* _Task objective_: The answer is to be an exact copy of the lines below running from the line with "GGA-PBE run on (100)-oriented" down to the line with "GGA-PBEsol run on barium", both ends included, and nothing more.

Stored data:
Simulation summary

Q: What does r2SCAN give for an O atom (bonded to 1 In and 2 Ga; 3.27 Å from the defect) at interstitial H (charge -1; as a hydroxyl; nearest metals Ga at 2.4 Å, Zn at 2.5 Å, In at 3.1 Å, Ga at 3.4 Å and Zn at 3.6 Å) in amorphous InGaZnO4 of low density (5.53 g/cm³) (remark: not checked against measurements; a learned potential made the glass; metals trap two of the electrons, and in HSE06 such forms are almost never as stable as charge +1; includes a lasting rearrangement of the glass; without the cell's charged background, about 0.2 eV higher per unit of positive charge; with the core hole its sign may differ)?
A: The initial-state O 1s binding-energy shift (relative to its element's mean in the defect-free film) is 0.30 eV and the initial-state O 1s binding-energy shift (relative to the same atom without the defect) is 0.74 eV.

Task: estimate the MACE-MPA-0 (machine-learned potential) result for ordered Hf$_{0.25}$Zr$_{0.25}$Ti$_{0.5}$O$_{2}$ (I$\bar{4}$).
Answer: volume 11 Å^3/atom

Calculated properties

PET-OMat-S (machine-learned potential) run on Na₂CdPb intermetallic (#216), neutral antisite lead on the cadmium sublattice, relative to the pure elements, supercell of 32 atoms finished: defect formation energy = -0.01 eV
GGA-PBE run on cobalt, (111) film, approximately 8 Å thick, with Ru on the outermost Co sites finished: net moment = 0.74 μB/atom
GGA-PBE run on Al₂As₃Ga₃P₂ (#8) finished: hole mass (harmonic mean over directions) = 0.174 m_e, energy of mixing from Ga3Al2P5 and Ga3Al2As5 in the Cm structure = 10.13 meV/atom
GGA-PBE run on (100)-oriented GeSi₃TiV surface (#5), d_slab = 4.2 Å finished: surface energy = 1.49 J/m2
GGA-PBE run on tungsten trioxide (#221), fluorine-for-oxygen substitution, site fraction 1/24 finished: theoretical widest gap near the Fermi level = 0.453 eV, theoretical gap between filled and empty levels = 0.000 eV; vs lab value: undoped WO3 (phase not stated): band gap 2.6 eV (direct)
PW91 run on (110)-oriented GeNiPtSi surface (#26), d_slab = 9.1 Å finished: work function = 4.79 eV
r²SCAN run on W (Im-3m), (110) surface, 4.5 Å film finished: work function = 4.64 eV; vs lab value: work function 5.25 eV (bcc, (110) face, thermionic emission)
GGA-PBEsol run on Al5As4Sb (I-4m2) finished: bulk modulus = 68 GPa
GGA-PBEsol run on barium phosphide Ba₃P₄ (#9), neutral barium vacancy (site 2 of 2), P-rich case, periodic cell with 28 atoms (remark: doubtful: it includes the strain energy of another functional's geometry) finished: defect formation energy = 1.92 eV
HSE06@PBE run on ordered Ga₀.₅Al₀.₅N (#6), neutral antisite gallium on the aluminum sublattice (site 2 of 4), cell size N_atoms = 32 finished: theoretical gap between filled and empty levels = 4.207 eV
AM05 run on diamond cubic Si (Fd-3m), O substituting for Si, 1 in 54 (remark: doubtful: it includes the strain energy of another functional's geometry) finished: substitution energy = -0.26 eV
RPBE run on IrCo intermetallic (#12), (001) slab, d_slab = 4.3 Å (remark: doubtful: it includes the strain energy of another functional's geometry) finished: surface energy = 2.86 J/m2
GGA-PBEsol run on yttrium holmium nitride Y₃HoN₄ (#221) finished: volume = 14.2 Å³/atom
LDA run on (001)-oriented rock salt magnesium sulfide surface (#225), d_slab = 7.8 Å (remark: doubtful: it includes the strain energy of another functional's geometry) finished: surface energy = 0.70 J/m2
LAK run on ordered In₀.₇₅Al₀.₂₅As (#160), neutral antisite aluminum on the arsenic sublattice (site 4 of 4), relative to the pure elements, supercell of 32 atoms (remark: doubtful: it includes the strain energy of another functional's geometry) finished: defect formation energy = 2.71 eV
GGA-PBE run on (010)-oriented ordered PtSe₀.₅Te₁.₅ surface (#8), d_slab = 8.0 Å (remark: doubtful: it includes the strain energy of another functional's geometry) finished: surface energy = 0.72 J/m2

* _Answer box_:
GGA-PBE run on (100)-oriented GeSi₃TiV surface (#5), d_slab = 4.2 Å finished: surface energy = 1.49 J/m2
GGA-PBE run on tungsten trioxide (#221), fluorine-for-oxygen substitution, site fraction 1/24 finished: theoretical widest gap near the Fermi level = 0.453 eV, theoretical gap between filled and empty levels = 0.000 eV; vs lab value: undoped WO3 (phase not stated): band gap 2.6 eV (direct)
PW91 run on (110)-oriented GeNiPtSi surface (#26), d_slab = 9.1 Å finished: work function = 4.79 eV
r²SCAN run on W (Im-3m), (110) surface, 4.5 Å film finished: work function = 4.64 eV; vs lab value: work function 5.25 eV (bcc, (110) face, thermionic emission)
GGA-PBEsol run on Al5As4Sb (I-4m2) finished: bulk modulus = 68 GPa
GGA-PBEsol run on barium phosphide Ba₃P₄ (#9), neutral barium vacancy (site 2 of 2), P-rich case, periodic cell with 28 atoms (remark: doubtful: it includes the strain energy of another functional's geometry) finished: defect formation energy = 1.92 eV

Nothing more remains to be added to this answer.